Parakeet-CTC-0.6B Unified Vietnamese–English CS
Figure 1: ASR WER comparison across different model and CSPs. This does not include Punctuation and Capitalisation errors. Details about each testset are mentioned below.
Description:
This model [1] is trained on public automatic speech recognition (ASR) datasets totaling more than 2,000 hours of Vietnamese (vi) speech. The model uses Qwen3 to generate punctuation and capitalization (PnC) for the training transcripts. The language model is trained on Vietnamese Wikipedia and further enhanced with a Vietnamese dictionary and lists of proper names and place names.
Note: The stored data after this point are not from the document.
Ni 6.806 4.905 7.78
Ni 1.523 8.066 7.78
Si 9.998 2.662 8.517
Si 4.716 5.824 8.517
Si -0.567 8.985 8.517
Ni 2.372 1.702 8.731
Ni 9.297 4.863 8.731
Ni 4.015 8.025 8.731
Si 6.102 0.357 8.942
Si 4.499 2.505 8.866
Si 0.82 3.518 8.942
Si -0.783 5.667 8.866
Si 7.745 6.68 8.942
Si 6.142 8.828 8.866
Ni 8.229 1.16 9.077
Ni 2.947 4.321 9.077
Ni -2.336 7.483 9.077
Si 0.603 0.2 9.291
Si 7.528 3.361 9.291
Si 2.246 6.522 9.291
Ni 10.721 1.119 10.028
Ni 5.438 4.28 10.028
Ni 0.156 7.441 10.028
Ni 4.236 0.612 10.296
Ni -1.046 3.773 10.296
Ni 5.879 6.934 10.296
Si 2.147 1.531 11.033
Si 9.072 4.692 11.033
Si 3.789 7.854 11.033
Ni 6.728 0.568 11.215
Ni 1.451 3.726 11.188
Ni 8.378 6.896 11.204
Si 8.859 1.362 11.421
Si 3.574 4.496 11.417
Si -1.713 7.685 11.405
Si 5.166 2.39 11.46
Si -0.13 5.552 11.471
Si 6.8 8.703 11.479
Ni 0.37 0.043 11.593
Ni 7.314 3.209 11.649
Ni 2.017 6.34 11.632
Si -0.313 2.233 11.77
Si 6.631 5.403 11.762
Si 1.315 8.549 11.843
Ni 4.542 6.283 12.449
Ni 9.82 3.135 12.495
Ni -0.799 9.438 12.589
Ni 3.289 2.601 12.915
Ni -1.961 5.759 12.929
Ni 4.938 8.918 12.883
Si 1.176 3.561 13.439
Si 6.507 0.394 13.485
Si 8.147 6.761 13.479
Ni 5.722 2.522 13.732
Ni 0.503 5.698 13.784
Ni 7.312 8.848 13.768
Si -2.766 9.394 13.948
Si 9.586 1.255 14.015
Ni -0.455 1.916 14.003
Si 4.334 4.416 14.035
Ni 6.513 5.017 13.965
Si 2.681 6.137 14.005
Si -1.023 7.56 14.031
Si 7.885 2.919 14.06
Ni 1.274 8.185 14.17
Si 4.168 0.982 14.321
Si 5.754 7.173 14.325
Si -1.167 4.062 14.474
Si 1.901 1.804 14.865
Si 8.801 4.928 14.86
Si 3.656 8.108 14.932
Si -0.038 5.564 15.992
Si 0.566 9.097 16.206
F 1.941 2.365 16.381
F 8.724 5.475 16.388
Si -1.141 7.594 16.42
F 3.761 8.791 16.399
F 0.895 4.919 17.133
F -2.364 7.797 17.444
F 4.983 0.197 17.485

A slab (F6Ni42Si54), relaxed in rev-vdW-DF2 with the first 51 atoms held:
102
Lattice="12.2077 0 0 -3.6401 9.4845 0 0 0 25" pbc="T T F"
Si 10.925 0.632 6
Si 5.643 3.794 6
Si 0.36 6.955 6
Ni 10.224 2.833 6.214
Ni 4.942 5.995 6.214
Ni -0.341 9.156 6.214
Si 5.426 0.475 6.349
Si 0.144 3.637 6.349
Si 7.069 6.798 6.349
Si 1.746 1.488 6.425
Si 8.671 4.65 6.425
Si 3.389 7.811 6.425
Ni 3.874 2.291 6.56
Ni -1.409 5.453 6.56
Ni 5.516 8.614 6.56
Si 8.455 1.331 6.774
Si 3.172 4.492 6.774
Si -2.11 7.654 6.774
Ni 6.365 2.25 7.511
Ni 1.083 5.412 7.511
Ni 8.008 8.573 7.511
Ni -0.119 1.743 7.78
Ni 6.806 4.905 7.78
Ni 1.523 8.066 7.78
Si 9.998 2.662 8.517
Si 4.716 5.824 8.517
Si -0.567 8.985 8.517
Ni 2.372 1.702 8.731
Ni 9.297 4.863 8.731
Ni 4.015 8.025 8.731
Si 6.102 0.357 8.942
Si 4.499 2.505 8.866
Si 0.82 3.518 8.942
Si -0.783 5.667 8.866
Si 7.745 6.68 8.942
Si 6.142 8.828 8.866
Ni 8.229 1.16 9.077
Ni 2.947 4.321 9.077
Ni -2.336 7.483 9.077
Si 0.603 0.2 9.291
Si 7.528 3.361 9.291
Si 2.246 6.522 9.291
Ni 10.721 1.119 10.028
Ni 5.438 4.28 10.028
Ni 0.156 7.441 10.028
Ni 4.236 0.612 10.296
Ni -1.046 3.773 10.296
Ni 5.879 6.934 10.296
Si 2.147 1.531 11.033
Si 9.072 4.692 11.033
Si 3.789 7.854 11.033
Ni 8.361 6.891 11.234
Ni 6.707 0.552 11.275
Ni 1.423 3.745 11.272
Si 8.847 1.36 11.396
Si 5.196 2.384 11.428
Si 3.593 4.54 11.436
Si -1.709 7.663 11.419
Si 6.81 8.716 11.436
Si -0.127 5.545 11.485
Ni 0.387 0.029 11.625
Ni 7.297 3.183 11.588
Ni 2.015 6.323 11.573
Si -0.324 2.223 11.786
Si 6.606 5.403 11.805
Si 1.267 8.53 11.804
Ni 9.765 3.126 12.542
Ni 4.484 6.33 12.612
Ni -0.8 9.457 12.551
Ni 3.324 2.602 12.678
Ni 4.936 8.963 12.79
Ni -1.972 5.733 12.906
Si 8.089 6.717 13.538
Si 6.458 0.301 13.585
Si 1.261 3.343 13.614
Ni 7.338 8.841 13.696
Ni 5.721 2.512 13.757
Ni 0.548 5.586 13.77
Si 2.591 6.819 13.794
Si 7.85 3.278 13.879
Si 9.627 1.218 13.992
Ni -0.438 1.849 14.033
Si 4.325 4.325 14.035
Ni 6.42 5.138 14.044
Si -1.05 7.545 13.987
Ni 1.004 8.439 14.1
Si -2.712 9.281 14.052
Si 3.876 1.138 14.382
Si -1.205 4.04 14.396
Si 5.638 7.367 14.384
Si 8.94 5.015 15.045
Si 2.334 4.841 15.166
Si 1.733 1.661 15.323
Si 7.764 1.092 15.439
Si 1.993 7.997 16.011
Si 4.347 8.331 16.198
F 8.772 5.685 16.507
F 7.324 2.016 16.703
F 2.218 4.768 16.768
F 1.327 1.806 16.878
F 1.254 7.317 17.269
F 4.882 8.051 17.695

A slab (F6Ni42Si54), relaxed in rev-vdW-DF2 with the first 51 atoms held:
102
Lattice="12.2077 0 0 -3.6401 9.4845 0 0 0 25" pbc="T T F"
Si 10.925 0.632 6
Si 5.643 3.794 6
Si 0.36 6.955 6
Ni 10.224 2.833 6.214
Ni 4.942 5.995 6.214
Ni -0.341 9.156 6.214
Si 5.426 0.475 6.349
Si 0.144 3.637 6.349
Si 7.069 6.798 6.349
Si 1.746 1.488 6.425
Si 8.671 4.65 6.425
Si 3.389 7.811 6.425
Ni 3.874 2.291 6.56
Ni -1.409 5.453 6.56
Ni 5.516 8.614 6.56
Si 8.455 1.331 6.774
Si 3.172 4.492 6.774
Si -2.11 7.654 6.774
Ni 6.365 2.25 7.511
Ni 1.083 5.412 7.511
Ni 8.008 8.573 7.511
Ni -0.119 1.743 7.78
Ni 6.806 4.905 7.78
Ni 1.523 8.066 7.78
Si 9.998 2.662 8.517
Si 4.716 5.824 8.517
Si -0.567 8.985 8.517
Ni 2.372 1.702 8.731
Ni 9.297 4.863 8.731
Ni 4.015 8.025 8.731
Si 6.102 0.357 8.942
Si 4.499 2.505 8.866
Si 0.82 3.518 8.942
Si -0.783 5.667 8.866
Si 7.745 6.68 8.942
Si 6.142 8.828 8.866
Ni 8.229 1.16 9.077
Ni 2.947 4.321 9.077
Ni -2.336 7.483 9.077
Si 0.603 0.2 9.291
Si 7.528 3.361 9.291
Si 2.246 6.522 9.291
Ni 10.721 1.119 10.028
Ni 5.438 4.28 10.028
Ni 0.156 7.441 10.028
Ni 4.236 0.612 10.296
Ni -1.046 3.773 10.296
Ni 5.879 6.934 10.296
Si 2.147 1.531 11.033
Si 9.072 4.692 11.033
Si 3.789 7.854 11.033
Ni 6.722 0.553 11.235
Ni 8.364 6.901 11.228
Ni 1.416 3.73 11.274
Si 8.854 1.365 11.405
Si 5.2 2.379 11.437
Si 3.574 4.518 11.407
Si -1.7 7.662 11.426
Si 6.805 8.721 11.445
Si -0.113 5.542 11.507
Ni 0.391 0.024 11.63
Ni 2.033 6.328 11.59
Ni 7.301 3.195 11.655
Si -0.353 2.207 11.78
Si 6.621 5.404 11.773
Si 1.289 8.548 11.829
Ni 9.804 3.142 12.491
Ni -0.799 9.452 12.544
Ni 4.489 6.297 12.554
Ni 3.317 2.6 12.697
Ni 4.917 8.948 12.812
Ni -1.966 5.754 12.916
Si 8.1 6.723 13.521
Si 6.526 0.306 13.563
Si 1.213 3.333 13.596
Ni 7.304 8.847 13.717
Ni 5.716 2.507 13.809
Ni 0.567 5.607 13.807
Si 2.621 6.838 13.886
Si 9.502 1.234 14.029
Ni -0.507 1.839 14.021
Si 7.888 3.025 14.028
Si 4.301 4.346 13.962
Ni 6.466 5.058 13.979
Si -0.999 7.545 14.023
Si -2.734 9.241 14.035
Ni 1.033 8.485 14.126
Si 5.687 7.305 14.312
Si -1.197 4.044 14.367
Si 3.715 1.142 14.473
Si 8.895 4.951 14.957
Si 2.293 4.789 15.166
Si 1.543 1.675 15.349
Si 5.641 1.749 15.898
Si 3.97 7.472 15.916
Si 2.069 8.914 16.137
F 8.763 5.606 16.433
F 2.076 4.766 16.758
F 1.155 1.772 16.91
F 5.8 2.775 17.132
F 4.221 6.58 17.238
F 1.332 8.429 17.498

This model is ready for commercial/non-commercial use.
Deployment Geography:
Global
Use Case:
This model serves developers, researchers, academics, and industries building applications that require speech-to-text capabilities, including but not limited to: conversational AI, voice assistants, transcription services, subtitle generation, and voice analytics platforms.
Model Architecture:
Architecture Type: Parakeet-CTC (also known as FastConformer-CTC) [1], [2] which is an optimized version of Conformer model [3] with 8x depthwise-separable convolutional downsampling with CTC loss.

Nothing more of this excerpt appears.